Richard Elling wrote:
On Thu, 2006-05-11 at 10:27 -0700, Richard Elling wrote:
On Thu, 2006-05-11 at 10:31 -0600, Gregory Shaw wrote:
A couple of points/additions with regard to oracle in particular:

When talking about large database installations, copy-on-write may or may not apply. The files are never completely rewritten, only changed internally via mmap(). When you lay down your database, you will generally allocate the storage for the anticipated capacity required.

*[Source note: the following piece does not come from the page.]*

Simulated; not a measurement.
{"formula": "HfTiNi", "space_group": "Cmcm", "property": "optical response and colour of a metal", "method": {"name": "r²SCAN", "program": "dft", "known_error": "In our tests on 21 metals, its reflectance near 633 nm missed the measured one by 4 percentage points in the median, but by 19 to 28 in copper, TiN and AuAl₂, and in an earlier test by 38 in VN."}, "notes": ["The spectrum is that of independent particles, without local fields or spin–orbit coupling. The free electrons' damping isn't calculated, but taken as 0.1 eV. The transitions between bands are smeared by 0.1 eV, and their lifetimes, which would smooth peaks and dips, are left out.", "A reflectance is a flat surface's at normal incidence, and the colour is that of its mirror reflection in daylight. They and ε are means over polarisations. The film is free-standing and has that mean ε, and the sunlight is AM1.5G. The sphere is far smaller than the wavelength, and a value for a range is a mean over photon energy. The dip is the lowest clear local minimum from 390 to 750 nm, and its place is only rough.", "These are the figures of the magnetic order that is given, and can change much with that order. The plasma energy and colour can be far off if the moments are false.", "The lowest plasmon is taken as the first energy at which ε₁ rises through zero with an ε₂ under 2, or under 5 if that zero is sharp. The strongest peak of energy loss can lie far higher. Over 8 eV ε₁ often grazes zero, so the plasmon can be many eV wide, and another zero could have counted. Its energy hasn't been tested against measurement."], "caution": "The crystal's structure or ground state is in some doubt; see the notes after the results.", "structure": {"cell": {"a": 4.354, "b": 10.176, "c": 4.379}, "sites": [["Hf", "4c", 0, 0.1, 0.25], ["Ti", "4c", 0, 0.4088, 0.25], ["Ni", "4c", 0, 0.752, 0.25]], "relaxed_in": "r²SCAN", "starting_structure": "a calculated one from the Alexandria database"}, "values": {"unscreened_plasma_energy_of_free_electrons_eV": 4.12, "least_unscreened_plasma_energy_over_polarisations_eV": 4.01, "polarisation_of_plasmon_and_onset": "none, as they are those of the mean ε", "lowest_plasmon_eV": 15.31, "interband_onset_eV": null, "reflectance_percent": {"450 nm": 51, "550 nm": 56, "633 nm": 57, "650 nm": 59}, "permittivity_at_633_nm": {"ε1": -3.4, "ε2": 20}, "dip_in_reflectance": {"wavelength_nm": 420, "reflectance_percent": 47}, "interband_ε2": {"0.5 eV": 45, "0.75 eV": 44, "1 eV": 39, "1.25 eV": 39, "1.5 eV": 39, "2 eV": 20, "3 eV": 14, "5 eV": 11}, "plasmonic_quality_−ε1/ε2_at_633_nm": 0.16, "colour_CIELAB": {"L*": 80, "a*": -2, "b*": 4, "C*": 5}, "sunlight_absorbed_by_an_opaque_piece_percent": 39, "daylight_through_a_10_nm_film_percent": 22, "width_of_hyperbolic_range_eV": 0.0, "absorption_of_a_small_sphere_in_water_um2_per_um3": {"400 to 700 nm": 15, "700 to 1350 nm": 4.0}, "mean_interband_ε2_from_800_to_2500_nm": 41}, "ground_state": {"method": "r²SCAN", "program": "dft", "energy_above_hull_meV_per_atom": 81, "magnetic_order": "antiferromagnetic", "kind_of_order_is_decided_in_this_method": false}, "notes_on_the_results": {"notes": ["The free electrons' plasma energy is 4.12 eV (4.2 along a, 4.0 along b and 4.1 along c). The mean ε₁ first rises through zero at 0.94 eV, but with an ε₂ of 42 that is too damped to count as a plasmon. The lowest zero that is sharp, or has little loss, is the plasmon at 15.31 eV.", "Up to 8 eV, the mean ε₂ of the transitions between bands has a local peak of 13 at 4.8 eV. It is already over 1 at 0.3 eV, the lowest energy that is looked at, so no onset is given. A clear window, in which it stays under 1 just above the plasmon, is looked for only where the plasmon lies under 5 eV.", "At 633 nm, depending on the polarisation, it reflects 59% along a, 57% along b and 57% along c, a contrast of 2 points.", "The absorption of a small sphere of it in water has no strong, clear peak between 0.5 and 5 eV, but rises to 47 μm² per μm³ by 5 eV. The sphere's plasmon needs ε₁ near −3.5 and a small ε₂.", "From 3.61 eV to 4.72 eV, ε₁ is negative for one polarisation and positive for another, and that is the widest of several such stretches. But to count as hyperbolic it has to be larger in size than ε₂ in both, and no such range is 0.05 eV wide. Within that stretch it comes nearest at 4.10 eV, where ε is −1.9 + 9.4i along a, 2.1 + 10i along b and −0.03 + 10i along c.", "The remaining notes are on the crystal's structure and ground state.", "The magnetic order is undecided, since the lowest states are too close to rank with confidence. Only some starts reach its moments, and DFT often gives such a metal moments that the real one lacks, so this one's may not be real."]}, "run_times": {"this_property": ["r²SCAN single point with independent-particle optics (6 atoms, 900 k-points, 450-point k-mesh for the optics, 117 bands, k·p interpolation between the k-points, spin-polarised): 6.7 min on 4 vCPUs (AMD EPYC)."]}}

That will result in sparse files in the actual filesystems.
This is counter to my Oracle experience, which I'll admit is dated.
Oracle will zero-fill the tablespace with 128kByte iops -- it is not
sparse.  I've got a scar.  Has this changed in the past few years?

I hit [send] too soon.  Here is a writeup on how I got scarred, and
healed :-)  I wrote it up so that hopefully someone else would be
spared the agony.  I guess Peter didn't read Sun BluePrints :-O
http://www.sun.com/blueprints/0400/ram-vxfs.pdf

Don't blame me, I wasn't at Sun at the time. :)  It does, however, sound much 
like what happened to me other than the fact the server and database were a 
couple orders of magnitude bigger in my case.  And we weren't using VxFS so 
discovered_direct_io wasn't an option.  Having a multi-terabyte database lock 
up is a great way to learn how important performance is to some people... ;)  I 
just hope ZFS doesn't have this problem with multi-terabyte databases.